Z have come out swinging in terms of their position regarding the draft fuel report. http://nzx-prod-s7fsd7f98s.s3-websit...992/307703.pdf
A very brief skim read, (sorry don't have any more time today than that) would tend to indicate Z have conceded some change in key area's is needed including wholesale fuel arrangements.

As stated last week, I suspect there is more to come from retail margin pressure and Govt regulatory pressure than what has already been provided for in the $60m downgrade. Further, the commercial effect of any ground that ZEL may have conceded in their submission is yet to make itself apparent in lower profits going forward.

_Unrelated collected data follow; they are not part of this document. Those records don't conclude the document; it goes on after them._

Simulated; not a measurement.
{"formula": "NaTlReCl6", "space_group": "P-31c", "property": "effective masses", "method": {"name": "r²SCAN+rVV10 without spin–orbit coupling or phonons, as the bare bands' conductivity masses, averaged over each edge's carriers at 300 K", "program": "The DFT code and BoltzTraP2 26.3.1"}, "notes": ["A carrier's mass is the harmonic mean over directions.", "The distance to the next band is the least at one k-point, among the states within 0.1 eV of the edge.", "The masses are averaged over magnetic domains.", "Spin–orbit coupling on its heavy atoms can change the masses markedly.", "The moments are held in their order, which a real crystal may have lost at 300 K. Another order, even of nearly the same energy, can halve or double a heavy mass.", "The remaining notes are on the crystal's structure and ground state.", "Without a U, the gap in r²SCAN+rVV10 of a compound with moments on an open d shell can be several times too narrow.", "With spin–orbit coupling a gap in r²SCAN+rVV10 is usually too narrow, so it needn't be nearer the real one than the gap without.", "The magnetic orders were compared without spin–orbit coupling, which is strong on Re, and can change which is lowest.", "r²SCAN+rVV10 can choose the wrong magnetic order, or give one to a crystal that really has none."], "caution": "Some of these results are doubtful; see the notes after them.", "structure": {"cell": {"a": 6.817, "c": 12.764}, "sites": [["Na", "2c", "1/3", "2/3", 0.25], ["Tl", "2b", 0, 0, 0], ["Re", "2d", "2/3", "1/3", 0.25], ["Cl", "12i", 0.044, 0.3927, 0.6421]], "relaxed_in": "r²SCAN+rVV10", "starting_structure": "a calculated one from the Alexandria database"}, "values": {"electron_mass_mₑ": 7.3, "electron_masses_by_direction_mₑ": {"in the ab plane": 7.5, "along c": 6.9}, "electron_density_of_states_mass_mₑ": 6.3, "effective_density_of_conduction_states_at_300_K_per_cm3": 4e+20, "distance_to_the_next_conduction_band_of_its_spin_eV": 0.0, "hole_mass_mₑ": 3.8, "hole_masses_by_direction_mₑ": {"in the ab plane": 5.2, "along c": 2.5}, "hole_density_of_states_mass_mₑ": 4.4, "effective_density_of_valence_states_at_300_K_per_cm3": 2.3e+20, "distance_to_the_next_valence_band_of_its_spin_eV": 0.0}, "ground_state": {"method": "r²SCAN+rVV10", "program": "dft", "energy_above_hull_meV_per_atom": 64, "magnetic_order": "antiferromagnetic"}, "notes_on_the_results": {"notes": ["The magnetic cell is twice as large as the crystal's primitive cell. That folds the bands, so the next band can be the same one, brought from another wavevector.", "The remaining notes are on the crystal's structure and ground state.", "The ground state's band edges weren't searched for again with spin–orbit coupling, so its gap with that may be too wide."], "on_the_method": {"known_error": "We have no test on magnets or on bands as narrow as its electrons' and holes', whose masses depend strongly on the functional, and whose real carriers often hop as small polarons."}}, "run_times": {"this_property": ["r²SCAN+rVV10 single point with band energies, 8 runs (36 atoms, 54 k-points, spin-polarised): from 69 s (bands at 1 k-point) to 6.3 min (bands at 160 k-points) on 16 vCPUs, summing to 32 min.", "BoltzTraP2, band interpolation and Boltzmann transport (36 atoms, 24 bands, 344 irreducible k-points): 4 s on 4 vCPUs (AMD EPYC).", "Together these used 8.4 vCPU-hours."]}}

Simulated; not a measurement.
{"formula": "BiSBr", "space_group": "Pnma", "property": "spin–orbit splittings at the band edges", "method": {"name": "r²SCAN with spin–orbit coupling", "program": "dft", "known_error": "In our tests on 11 semiconductors with no atom heavier than tellurium, r²SCAN's split-off energies were typically 5% under the measured ones (in Carrier and Wei, arXiv:cond-mat/0403409), while its gaps are usually too narrow, and its spin splittings have had only one test against measurement (Sakano et al., arXiv:1205.3005)."}, "notes": ["The bands, and so the gap, were made self-consistent with spin–orbit coupling, with no atom moved.", "The crystal has an inversion, which with time reversal keeps every level twofold, so no band's spins are split.", "Coordinates of k are in the reciprocal axes of the conventional cell.", "The remaining notes are on the crystal's structure and ground state.", "A crystal with this formula and space group has been made, but this one began from another, predicted structure, and needn't have the same arrangement of atoms.", "Without spin–orbit coupling, the gap in r²SCAN+rVV10 of a compound of Pb, Bi or Po can be far wider than the real one, as it is in PbTe and Bi₂Te₃.", "With spin–orbit coupling a gap in r²SCAN+rVV10 is usually too narrow, so it needn't be nearer the real one than the gap without."], "caution": "The crystal's structure or ground state is in some doubt; see the notes after the results.", "values": {"r²SCAN_gap_without_the_coupling_eV": 2.22, "r²SCAN_gap_with_the_coupling_eV": 1.52, "valence_top_at": "near k = (0.42, 0, 0.25)", "conduction_bottom_at": "Γ", "valence_spin_splitting_meV": 0, "valence_spin_splitting_coefficient_α_eV_Å": 0, "conduction_spin_splitting_meV": 0, "conduction_spin_splitting_coefficient_α_eV_Å": 0}, "measured": ["Measured: band gap 1.95 eV (experimental value quoted from Springer Materials).", "Measured: band gap 1.88 eV (SbSI type)."], "structure": {"cell": {"a": 10.995, "b": 4.104, "c": 7.745}, "sites": [["Bi", "4c", 0.1399, 0.25, 0.0953], ["S", "4c", 0.3996, 0.25, 0.3702], ["Br", "4c", 0.3838, 0.25, 0.8812]], "relaxed_in": "r²SCAN+rVV10", "starting_structure": "a calculated one from the Open Quantum Materials Database"}, "ground_state": {"method": "r²SCAN+rVV10", "program": "dft", "energy_above_hull_meV_per_atom": 16, "magnetic_order": "none"}, "notes_on_the_results": {"notes": ["Without the coupling, neither edge is a threefold level that lies clear of the other bands, so no split-off energy is given.", "The remaining notes are on the crystal's structure and ground state.", "The crystal's relaxation moved far from the starting structure.", "The crystal lies 16 meV per atom above another structure of this formula, one from the Materials Project in space group Pnma too but with its atoms arranged differently."]}, "run_times": {"this_property": ["r²SCAN single point, 2 runs (12 atoms): 10 s (36 k-points) and 21 s (120 k-points) on 4 vCPUs (Intel Xeon).", "r²SCAN single point with band energies (12 atoms, 36 k-points, bands at 68 k-points): 8 s on 16 vCPUs (Intel Xeon).", "r²SCAN single point with band energies, 3 runs (12 atoms, 36 k-points): from 12 s (bands at 22 k-points) to 29 s (bands at 48 k-points) on 4 vCPUs (Intel Xeon), summing to 57 s.", "r²SCAN+SOC single point with band energies (12 atoms, 36 k-points, with a search for the band edges over many further k-points): 16 s on 16 vCPUs (Intel Xeon).", "Together these used 12 vCPU-minutes."]}}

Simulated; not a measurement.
{"formula": "Cr3TaS8", "space_group": "R-3m", "property": "lattice thermal conductivity", "of": {"temperature_K": 300}, "method": {"name": "harmonic phonons by finite displacements in r²SCAN", "program": "Our DFT code for the forces and phonopy 4.13 for the interpolation, with our own scripts for the force constants and sums", "known_error": "In our tests of r²SCAN, 11 of 136 crystals with a measured structure had an imaginary mode, and in 7 crystals whose lowest mode was at 20i to 73i cm⁻¹, VASP's lay within 9 cm⁻¹ of it."}, "notes": ["The electrons are smeared by 0.15 eV, which weakens any anomaly that comes from the Fermi surface.", "The k-points can move a metal's low modes far: in our tests a denser mesh raised one by half in one metal, and made a large imaginary one real in another.", "Wavevectors q are in the reciprocal axes of the conventional cell.", "The values leave out spin–orbit coupling.", "The remaining notes are on the crystal's structure and ground state.", "Without a U, r²SCAN can turn an insulating sulfide or selenide with moments into a metal, as r²SCAN did GaV₄S₈ in our tests, though most such metals had no gap in HSE06 either.", "r²SCAN can give a metal moments that are too large, or that the real one lacks, and can choose the wrong order."], "values": {"conductivity_W_per_m_K": null}, "structure": {"cell": {"a": 6.918, "c": 16.445}, "sites": [["Cr", "9d", 0.5, 0, 0.5], ["Ta", "3a", 0, 0, 0], ["S", "6c", 0, 0, 0.2448], ["S", "18h", 0.1679, 0.8321, 0.5807]], "relaxed_in": "r²SCAN", "starting_structure": "a calculated one from the Materials Project"}, "ground_state": {"method": "r²SCAN", "program": "our DFT code", "energy_above_hull_meV_per_atom": 87, "magnetic_order": "ferromagnetic"}, "notes_on_the_results": {"notes": ["No conductivity was calculated, since the Boltzmann equation needs every phonon to be real.", "There are imaginary modes at 1 of the 4 wavevectors that were calculated. The lowest calculated mode is 21i cm⁻¹ at q = (1/2, 0, 1/2). It has 58% of its kinetic energy on Ta and 34% on Cr, and moves the atoms mostly perpendicular to c. So in r²SCAN the crystal would distort at 0 K, but that functional can invent such a mode in a magnetic metal. In our test it gave a stable ferromagnet (hcp Co) a mode of about 250i cm⁻¹ in two codes, where PBEsol has a real one at 266 cm⁻¹."]}, "run_times": {"this_property": ["Our DFT code, r²SCAN single point, 54 runs (spin-polarised): from 23 s (12 atoms, 784 k-points) to 5.7 min (24 atoms, 392 k-points) on 16 vCPUs, summing to 2.3 h.", "phonopy, phonon spectrum and thermal properties from given force constants (12 atoms): 2 s on 4 vCPUs (Intel Xeon).", "phonopy, phonon density of states from given force constants (12 atoms): 2 s on 4 vCPUs (Intel Xeon).", "Together these used 36 vCPU-hours."]}}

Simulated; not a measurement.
{"formula": "Sr3Ca5Te8", "space_group": "R-3m", "property": "band gap", "method": {"name": "HSE06, without phonons or spin–orbit coupling, but for the values that name the coupling", "program": "dft", "known_error": "In our tests on 150 semiconductors to which it gave 1 to 4 eV, HSE06 missed the measured gap by 0.3 eV on average, and was up to about 1 eV too narrow in ionic ones."}, "notes": ["The change that spin–orbit coupling makes to the gap is from HSE06 made self-consistent with it.", "In our tests on 16 gaps under 4 eV, HSE06 with the coupling was 0.2 eV narrower than measured on average, and it can be 1 eV narrower in an ionic crystal."], "structure": {"cell": {"a": 9.147, "c": 22.417}, "sites": [["Sr", "9d", 0.5, 0, 0.5], ["Ca", "3a", 0, 0, 0], ["Ca", "3b", 0, 0, 0.5], ["Ca", "9e", 0.5, 0, 0], ["Te", "6c", 0, 0, 0.2543], ["Te", "18h", 0.1638, 0.8362, 0.5862]], "relaxed_in": "r²SCAN+rVV10", "starting_structure": "a calculated one from the Alexandria database"}, "values": {"band_gap_eV": 2.32, "gap_type": "direct", "valence_top_at": "Γ", "conduction_bottom_at": "Γ", "least_direct_gap_eV": 2.32, "band_gap_with_spin_orbit_eV": 2.02, "least_direct_gap_with_spin_orbit_eV": 2.02}, "ground_state": {"method": "r²SCAN+rVV10", "program": "dft", "energy_above_hull_meV_per_atom": 9, "band_gap_eV": 1.94, "band_gap_with_spin_orbit_eV": 1.66, "magnetic_order": "none"}, "run_times": {"this_property": ["HSE06 single point, 2 runs (16 atoms): 16 s (2×2×2 k-mesh) and 17 s (16 k-points) on 16 vCPUs (AMD EPYC).", "HSE06+SOC single point (16 atoms, 2×2×2 k-mesh): 78 s on 16 vCPUs (AMD EPYC).", "Together these used 30 vCPU-minutes."]}}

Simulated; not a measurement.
{"formula": "YScS3", "space_group": "Pnma", "property": "effective masses", "method": {"name": "r²SCAN without spin–orbit coupling or phonons, as the bare bands' conductivity masses, averaged over each edge's carriers at 300 K", "program": "The DFT code and BoltzTraP2 26.3.1", "known_error": "In our tests against HSE06 with spin–orbit coupling, r²SCAN's mean masses were 8% off for the electrons of 12 semiconductors and 13% off for the holes of nine, which were mostly too light."}, "notes": ["A carrier's mass is the harmonic mean over directions.", "The distance to the next band is the least at one k-point, among the states within 0.1 eV of the edge.", "Coordinates of k are in the reciprocal axes of the conventional cell.", "The remaining notes are on the crystal's structure and ground state.", "The gap in r²SCAN is typically 20 to 30% too narrow, by our tests."], "structure": {"cell": {"a": 7.006, "b": 9.522, "c": 6.385}, "sites": [["Y", "4c", 0.0998, 0.25, 0.4601], ["Sc", "4a", 0, 0, 0], ["S", "4c", 0.4518, 0.25, 0.6435], ["S", "8d", 0.1849, 0.5708, 0.6768]], "relaxed_in": "r²SCAN", "starting_structure": "a calculated one from the Materials Project"}, "values": {"electron_mass_mₑ": 1.4, "electron_masses_by_direction_mₑ": {"along c": 0.93, "along b": 1.4, "along a": 2.4}, "electron_density_of_states_mass_mₑ": 2.4, "effective_density_of_conduction_states_at_300_K_per_cm3": 9.4e+19, "conduction_bottom_at": "zone-boundary point k = (0.5, 0, 0.5)", "distance_to_the_next_conduction_band_eV": 0.0, "hole_mass_mₑ": 0.64, "hole_masses_by_direction_mₑ": {"along b": 0.29, "along c": 1.4, "along a": 2.0}, "hole_density_of_states_mass_mₑ": 0.86, "effective_density_of_valence_states_at_300_K_per_cm3": 2e+19, "valence_top_at": "Γ", "distance_to_the_next_valence_band_eV": 0.1}, "ground_state": {"method": "r²SCAN", "program": "dft", "energy_above_hull_meV_per_atom": 11, "magnetic_order": "none"}, "notes_on_the_results": {"notes": ["Two bands meet at the conduction bottom."]}, "run_times": {"this_property": ["r²SCAN single point with band energies, 2 runs (20 atoms, 24 k-points): 23 s (bands at 30 k-points) and 90 s (bands at 186 k-points) on 4 vCPUs (Intel Xeon).", "r²SCAN single point with band energies, 3 runs (20 atoms, 24 k-points): from 17 s (bands at 252 k-points) to 29 s (bands at 320 k-points) on 16 vCPUs, summing to 75 s.", "r²SCAN single point with band energies (20 atoms, 24 k-points, bands at 239 k-points): 3 s on one H100 GPU.", "BoltzTraP2, band interpolation and Boltzmann transport (20 atoms, 7 bands, 671 irreducible k-points): 13 s on 4 vCPUs (Intel Xeon).", "Together these used 28 vCPU-minutes and 3 s of an H100."]}}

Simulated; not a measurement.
{"formula": "Mg4SnBiN", "space_group": "Cmcm", "property": "band gap", "method": {"name": "HSE06, without phonons or spin–orbit coupling, but for the values that name the coupling", "program": "dft", "known_error": "In our tests HSE06 closed several narrow gaps, of up to 0.3 eV, and an optical one of 0.75 eV. A zero can also be false where the real crystal has a lower symmetry."}, "notes": ["The calculation keeps the crystal's symmetry, so it could miss a gap that needs orbitals or charges to order, or atoms to pair."], "values": {"band_gap_eV": 0.0, "band_gap_with_spin_orbit_eV": 0.0}, "structure": {"cell": {"a": 6.125, "b": 15.018, "c": 6.081}, "sites": [["Mg", "4c", 0, 0.1069, 0.25], ["Mg", "4c", 0, 0.3918, 0.25], ["Mg", "8d", 0.25, 0.25, 0], ["Sn", "4c", 0, 0.9117, 0.25], ["Bi", "4c", 0, 0.5929, 0.25], ["N", "4c", 0, 0.2488, 0.25]], "relaxed_in": "r²SCAN", "starting_structure": "a calculated one from the Alexandria database"}, "ground_state": {"method": "r²SCAN", "program": "dft", "energy_above_hull_meV_per_atom": 131, "band_gap_eV": 0.0, "band_gap_with_spin_orbit_eV": 0.0, "magnetic_order": "none"}, "notes_on_the_results": {"notes": ["When HSE06 is made self-consistent with spin–orbit coupling, there is still no gap."]}, "run_times": {"this_property": ["HSE06 single point with band energies (14 atoms, 75 k-points, bands at 14 k-points): 53 s on 16 vCPUs (Intel Xeon).", "r²SCAN+SOC single point with band energies (14 atoms, 120 k-points, with a search for the band edges over many further k-points): 54 s on 16 vCPUs (Intel Xeon).", "HSE06+SOC single point with band energies (14 atoms, 75 k-points, bands at 5 k-points): 5.9 min on 32 vCPUs (Intel Xeon).", "Together these used 3.6 vCPU-hours."]}}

More here http://www.sharechat.co.nz/article/2...uel-reporthtml
I agree, this squeeze may just be the beginning. Margins must have been high for the last few years. How could the entrance of new players be explained otherwise?

So for now living with a big mistake - 1253 shares at 6.54 - but margins can only go so low. The question is how low?
The Com Com reckons margins should come closer to a 8.3% return on cost of capital. Z is ranking at 23%. So somewhere in there is a point where Z becomes an attractive buy.